Use the text on Dubai's economy to answer these short questions.
(a) What is the title of Fatema Fazal's paper?
(b) Which airport does the text rank among the busiest in the world?
(c) How many companies were in the sampling frame of Brik's study, and by what two means was the data collected?

Top of TEXT EXCERPT

Fatema Fazal in her paper The Urban Development in Dubai postulates that the change in the direction of Dubai’s development from over reliance on the oil sector to diversification has been crucial in Dubai’s growth. Economic growth for Dubai came as a direct result of relentless efforts in various sectors of the economy. A large number of the firms operating in Dubai are multinationals (MNCs). MNCs due to their financial muscle can put immense pressure on the markets (Brik).

Dubai currently premises its economy on a vast array of business interests. However, the independence of the economy is not by fluke but a planned strategy. The government acknowledged earlier on that oil was only a reprieve and therefore focused on other areas that promised long-term results (Fazal, 2008). Dubai’s government has embraced free-market capitalism in totality. The minimum intervention by the government in the business environment has worked positively in pushing Dubai’s products internationally (Fazal).

(Karlsson & Kindblom, 2006) Posit that positioning is one of the most widely used methods in marketing. Dubai adopts dominant marketing strategies. In addition, Dubai is strategically located as a central hub for transit of goods. Therefore adopting international standards of transport is crucial to the viability of Dubai as a business center. Dubai International Airport ranks among the busiest airport in the world. Therefore, investors and business persons alike readily move in and out of the city (Karlsson & Kindblom, 2006).

On October 24th, 2007, Dubai’s leader His Highness Sheikh Mohammed Bin Rashid Al Maktoum issued a resolution mandating new buildings to comply with internationally approved practices (Maguina, 2011). In a study conducted in a sampling frame of 820 companies, Brik seeks to establish the drivers of the green supply chain in economies. The study used a data collection method of emails and faxes. The sample was representative of Dubai’s economy; 30% manufacturing, 35% construction and real estate, 18% tourism, 8% trade and 6% transport. The results showed that green supply chain positively correlates with MNC pressure. The OLS regression analysis showed that the adoption of the green supply chain significantly associates with export country regulation, MNC’s policy, and leadership. The study complimented the long published assertion by many pundits that Dubai adoption of green supply chain follows global markets dynamics.

Bottom of TEXT EXCERPT
Top of DATA FOR REVIEW

Q: What does r²SCAN give for a neutral Pd-on-Zr antisite (Pd_Zr) (13-fold site) in Zr4PdAg in #123 (24-site supercell)?
A: The mean outward shift of the defect site's first shell of neighbours is -0.013 Å and the largest shift of a host atom is 0.194 Å.

Task: estimate the GGA-PBEsol result for a neutral vacant Zn site (Va_Zn) in Zn2Si3O8 in #12 (26-site supercell).
Answer: mean outward shift of the defect site's first shell of neighbours 0.095 Å and largest shift of a host atom 0.870 Å

Task: estimate the r²SCAN result for a neutral Co-on-Rh antisite (Co_Rh) (next to 6 La and 1 Pt) in La6Rh2CoPt in #146 (30-site supercell).
Answer: mean outward shift of the defect site's first shell of neighbours -0.056 Å and largest shift of a host atom 0.073 Å

Q: What does r²SCAN give for a neutral Zn-on-Ti antisite (Zn_Ti) in zinc titanium nitride in #122 (40-site supercell)?
A: The mean outward shift of the defect site's first shell of neighbours is 0.079 Å and the largest shift of a host atom is 0.084 Å.

Q: What does r2SCAN+D3(BJ) give for a neutral Mo-on-Ti antisite (Mo_Ti) (site 1 of 2) in Ti2WMoS8 in #25 (24-site supercell)?
A: The mean outward shift of the defect site's first shell of neighbours is -0.015 Å and the largest shift of a host atom is 0.038 Å.

Task: estimate the r²SCAN result for a neutral vacant Sc site (Va_Sc) (site 1 of 4) in Sc4In2AlN7 in #8 (42-site supercell).
Answer: mean outward shift of the defect site's first shell of neighbours 0.143 Å and largest shift of a host atom 0.215 Å

Task: estimate the r²SCAN result for a neutral P vacancy (site 1 of 3) in Ga8P3As5 in Cm (32-atom cell).
Answer: mean outward shift of the defect site's first shell of neighbours -0.123 Å and largest shift of a host atom 0.520 Å

Task: estimate the r²SCAN result for a neutral Y-on-Sc antisite (Y_Sc) (site 3 of 3) in YSc5N6 in #123 (48-site supercell).
Answer: mean outward shift of the defect site's first shell of neighbours 0.064 Å and largest shift of a host atom 0.083 Å

Task: estimate the r²SCAN result for a neutral Al-on-Ga antisite (site 3 of 3) in Ga3Al2BAs6 in P3m1 (48-atom cell).
Answer: mean outward shift of the defect site's first shell of neighbours -0.002 Å and largest shift of a host atom 0.004 Å

Task: estimate the r2SCAN+D3(BJ) result for a neutral S-on-Se antisite (S_Se) (site 4 of 4) in W3VS4Se4 in #8 (24-site supercell).
Answer: mean outward shift of the defect site's first shell of neighbours -0.026 Å and largest shift of a host atom 0.034 Å

Task: estimate the r²SCAN result for a neutral Ga-on-Al antisite (Ga_Al) (4-fold site) in Y2Zn4GaAl3 in #115 (30-site supercell).
Answer: mean outward shift of the defect site's first shell of neighbours -0.012 Å and largest shift of a host atom 0.030 Å

Q: What does r²SCAN give for a neutral vacant La site (Va_La) in La2Cu3ZnAl4 in #115 (30-site supercell)?
A: The mean outward shift of the defect site's first shell of neighbours is -0.023 Å and the largest shift of a host atom is 0.282 Å.

Task: estimate the r²SCAN result for a neutral Mg vacancy in SrMg2H6 in P4/mmm (72-atom cell).
Answer: mean outward shift of the defect site's first shell of neighbours 0.034 Å and largest shift of a host atom 0.398 Å

Q: What does r²SCAN give for a neutral vacant Mg site (Va_Mg) in MgSc2Ru4Al in #123 (32-site supercell)?
A: The mean outward shift of the defect site's first shell of neighbours is -0.102 Å and the largest shift of a host atom is 0.105 Å.

Task: estimate the r²SCAN result for a neutral N-on-C antisite (N_C) in Ti5Al2CN2 in #166 (40-site supercell).
Answer: mean outward shift of the defect site's first shell of neighbours -0.012 Å and largest shift of a host atom 0.014 Å

Task: estimate the r²SCAN result for a neutral vacant vanadium site (Va_V) in V3Ir4Al8 in #221 (30-site supercell).
Answer: mean outward shift of the defect site's first shell of neighbours -0.109 Å and largest shift of a host atom 0.114 Å

Task: estimate the r²SCAN result for a neutral Cs-on-K antisite (Cs_K) in Cs2K2HgAs2 in #166 (28-site supercell).
Answer: mean outward shift of the defect site's first shell of neighbours 0.049 Å and largest shift of a host atom 0.133 Å

Q: What does r²SCAN give for a neutral N-on-B antisite (N_B) in Ga3BN2As2 in #8 (32-site supercell) (remark: doubtful: the result may have an error that comes from the set-up or the analysis)?
A: The mean outward shift of the defect site's first shell of neighbours is 0.159 Å.

Task: estimate the r²SCAN result for a neutral vacant Ni site (Va_Ni) in Co3NiP4 in #6 (32-site supercell).
Answer: mean outward shift of the defect site's first shell of neighbours -0.064 Å and largest shift of a host atom 0.200 Å

Task: estimate the r²SCAN result for a neutral N vacancy (site 1 of 2) in La3Si2N3O4 in I-4m2 (48-atom cell).
Answer: mean outward shift of the defect site's first shell of neighbours 0.353 Å and largest shift of a host atom 0.408 Å

Q: What does r²SCAN give for a neutral Ti vacancy (site 2 of 2) in HfNbTi2O8 in Pmm2 (24-atom cell)?
A: The mean outward shift of the defect site's first shell of neighbours is 0.285 Å and the largest shift of a host atom is 0.819 Å.

Q: What does r²SCAN give for a neutral vacant Cd site (Va_Cd) (site 2 of 2) in Cd2HgZnS4 in #1 (32-site supercell)?
A: The mean outward shift of the defect site's first shell of neighbours is -0.173 Å and the largest shift of a host atom is 0.229 Å.

Q: What does GGA-PBEsol give for a neutral vacant Ir site (Va_Ir) in TaIrCoAl in #160 (32-site supercell)?
A: The mean outward shift of the defect site's first shell of neighbours is -0.097 Å and the largest shift of a host atom is 0.123 Å.

Task: estimate the r²SCAN result for a neutral vacant O site (Va_O) in anti-K2NiF4-type K4OBr2 (35-site supercell).
Answer: mean outward shift of the defect site's first shell of neighbours 0.197 Å and largest shift of a host atom 0.379 Å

- B-tantalum pentoxide, Mn_Ta, 1 in every 8 substituted: HSE06 (remark: doubtful) computed maximum gap around the Fermi energy 1.857 eV; vs experimental value: undoped Ta2O5 (phase not stated): band gap = 3.9 eV
- C2SV4Zn (space group P-6m2): r2SCAN+D3(BJ)-ATM electronic DOS in a window of about ±0.2 eV centered on the Fermi energy 0.660 states/eV per atom
- B-vanadium pentoxide, Cl_O (site 1 of 3), x_Cl = 5%: r2SCAN total spin moment per cell 1 Bohr magnetons, maximum site-projected spin moment 0.654 Bohr magnetons
- In5Sn6 (space group C2/m): PET-OMAD-S (machine-learned potential) (remark: doubtful: it relaxed to a cell whose proportions differ from the given one's by over 8%) formation energy 0.03 eV per atom
- Cd3Zn3S4Se2 (space group Cm): HSE06 formation energy -0.84 eV per atom
- Ba2BiNbO6 (space group C2/m), Zn_Bi, 1 in every 4 substituted: r2SCAN a 10.35 Å, length of lattice vector b 5.994 Å, c-axis lattice parameter 6.028 Å, average of the 6 shortest interatomic distances from the doping site 2.213 Å, volumetric strain based on volume per atom -3.651 %
- AgMgSr6 (space group I4/mmm), (100) surface plane, thickness t = 14.3 Å: HSE06 vacuum work function 2.66 eV
- CaCuGa2Pt (space group I-4m2), (100) surface plane, thickness t = 4.1 Å: HSE06 vacuum work function 3.68 eV
- V2RhGa (space group I4/mmm): rev-vdW-DF2 (remark: doubtful: it includes the strain energy of another functional's geometry) formation energy -0.39 eV per atom
- As2La6S (space group C2/m): PBEsol transverse wave speed cT in a polycrystalline solid 1.866 km s⁻¹, elastic-constant Debye temperature TD 202.4 K
- Hf3Mg5 (space group P4/mmm): r2SCAN electronic DOS in a window of about ±0.4 eV centered on the Fermi energy 0.623 states/eV per atom
- Y2PtSi3 (space group P6/mmm), Ni substituting for Pt, 1 in 4: HSE06 (remark: doubtful: it includes the strain energy of another functional's geometry) substitution energy 1.26 eV
- Nb6RhW (space group Pm-3), neutral V_W, 32-atom supercell, referenced to the pure elements: HSE06 (remark: doubtful: it includes the strain energy of another functional's geometry) defect formation enthalpy ΔHf 2.92 eV
- AgAl6Ca (space group P4/mmm): PBEsol electronic DOS in a window of about ±0.4 eV centered on the Fermi energy 0.267 states/eV per atom
- ordered Mg0.375Cd0.375Zn0.25Se (space group P-4), In_Cd (site 2 of 2), 1 in every 6 substituted: r2SCAN+rVV10 substitution energy 1.12 eV
- Sr3Bi2 (tristrontium dibismuthide) (space group P-3m1): LDA formation energy -0.96 eV per atom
Computed values

DFT-r2SCAN gives AgBF$_{4}$ (No. 62) a position of the strongest Raman peak of 776 1/cm, a percentage share of the strongest Raman line in the spectrum's area of 52, a scattering efficiency of the strongest Raman line of 15 ×10⁻⁹ per cm per sr, a differential Raman cross section per unit volume summed over all lines of 30 ×10⁻⁹ per cm per sr and an average ion-clamped dielectric constant of 2.25.
r2SCAN+rVV10 and r2SCAN predicts that GeAs$_{4}$S$_{8}$ (No. 216) has a position of the strongest Raman peak of 79 1/cm, a percentage share of the strongest Raman line in the spectrum's area of 77, a scattering efficiency of the strongest Raman line of 120000 ×10⁻⁹ per cm per sr, a differential Raman cross section per unit volume summed over all lines of 160000 ×10⁻⁹ per cm per sr and an average ion-clamped dielectric constant of 10.57.
DFT-r2SCAN predicts that CaAl2Se2S2 (Cccm) has a position of the strongest Raman peak of 322 1/cm, a percentage share of the strongest Raman line in the spectrum's area of 39, a scattering efficiency of the strongest Raman line of 590 ×10⁻⁹ per cm per sr, a differential Raman cross section per unit volume summed over all lines of 1500 ×10⁻⁹ per cm per sr and an average ion-clamped dielectric constant of 4.89.
DFT-r2SCAN gives PrZr$_{3}$F$_{15}$ (No. 160) a position of the strongest Raman peak of 653 1/cm, a percentage share of the strongest Raman line in the spectrum's area of 29, a scattering efficiency of the strongest Raman line of 16 ×10⁻⁹ per cm per sr, a differential Raman cross section per unit volume summed over all lines of 55 ×10⁻⁹ per cm per sr and an average ion-clamped dielectric constant of 2.43.
DFT-r2SCAN gives ordered In$_{0.5}$Ga$_{1.5}$O$_{3}$ (No. 2) a position of the strongest Raman peak of 178 1/cm, a percentage share of the strongest Raman line in the spectrum's area of 16, a scattering efficiency of the strongest Raman line of 25 ×10⁻⁹ per cm per sr, a differential Raman cross section per unit volume summed over all lines of 160 ×10⁻⁹ per cm per sr and an average ion-clamped dielectric constant of 3.85.
r2SCAN+rVV10 and r2SCAN predicts that Ag2S3 (Fdd2) has a position of the strongest Raman peak of 244 1/cm, a percentage share of the strongest Raman line in the spectrum's area of 21, a scattering efficiency of the strongest Raman line of 2100 ×10⁻⁹ per cm per sr, a differential Raman cross section per unit volume summed over all lines of 9800 ×10⁻⁹ per cm per sr and an average ion-clamped dielectric constant of 7.10.
r2SCAN+rVV10 and r2SCAN gives SrSn$_{3}$Se$_{4}$ (No. 6) a position of the strongest Raman peak of 117 1/cm, a percentage share of the strongest Raman line in the spectrum's area of 22, a scattering efficiency of the strongest Raman line of 41000 ×10⁻⁹ per cm per sr, a differential Raman cross section per unit volume summed over all lines of 190000 ×10⁻⁹ per cm per sr and an average ion-clamped dielectric constant of 13.34.
DFT-r2SCAN gives LBO (LiB$_{3}$O$_{5}$) a position of the strongest Raman peak of 764 1/cm, a percentage share of the strongest Raman line in the spectrum's area of 14, a scattering efficiency of the strongest Raman line of 7.9 ×10⁻⁹ per cm per sr, a differential Raman cross section per unit volume summed over all lines of 58 ×10⁻⁹ per cm per sr and an average ion-clamped dielectric constant of 2.56.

Calculated properties

At the r2SCAN+SOC level, the (10$\bar{1}$0) Au$_{2}$Ag$_{7}$ surface in #189 (6.9 Å film) (remark: doubtful) shows a vacuum work function of 4.68 eV.

At the r2SCAN meta-GGA level, the (10$\bar{1}$0) TaMoSi surface in #189 (11.9 Å film) shows a vacuum work function of 4.47 eV.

Calculated properties

According to Ziman's formula (on r2SCAN's electron-phonon coupling, with PBEsol's spin-orbit correction), In6Pt4Ca (I-42m) has a d ln ρe-ph/dT at T = 300 K (r2SCAN, SOC-corrected where applicable) of 0.346 % per K.

According to Ziman's formula (on r2SCAN's electron-phonon coupling, with PBEsol's spin-orbit correction), Pb2Pt (Fm-3m) has a d ln ρe-ph/dT at T = 300 K (r2SCAN, SOC-corrected where applicable) of 0.339 % per K.

At the Ziman's formula (on r2SCAN's electron-phonon coupling, with PBEsol's spin-orbit correction) level, cubic Laves phase W2Hf shows a d ln ρe-ph/dT at T = 300 K (r2SCAN, SOC-corrected where applicable) of 0.363 % per K.

At the Ziman's formula (on r2SCAN's electron-phonon coupling, with PBEsol's spin-orbit correction) level, Al2Hf5N3 (R-3m) shows a d ln ρe-ph/dT at T = 300 K (r2SCAN, SOC-corrected where applicable) of 0.403 % per K.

Bottom of DATA FOR REVIEW

▶ **SOLUTION FOR THIS PROBLEM**:
(a) The Urban Development in Dubai
(b) Dubai International Airport
(c) 820 companies; emails and faxes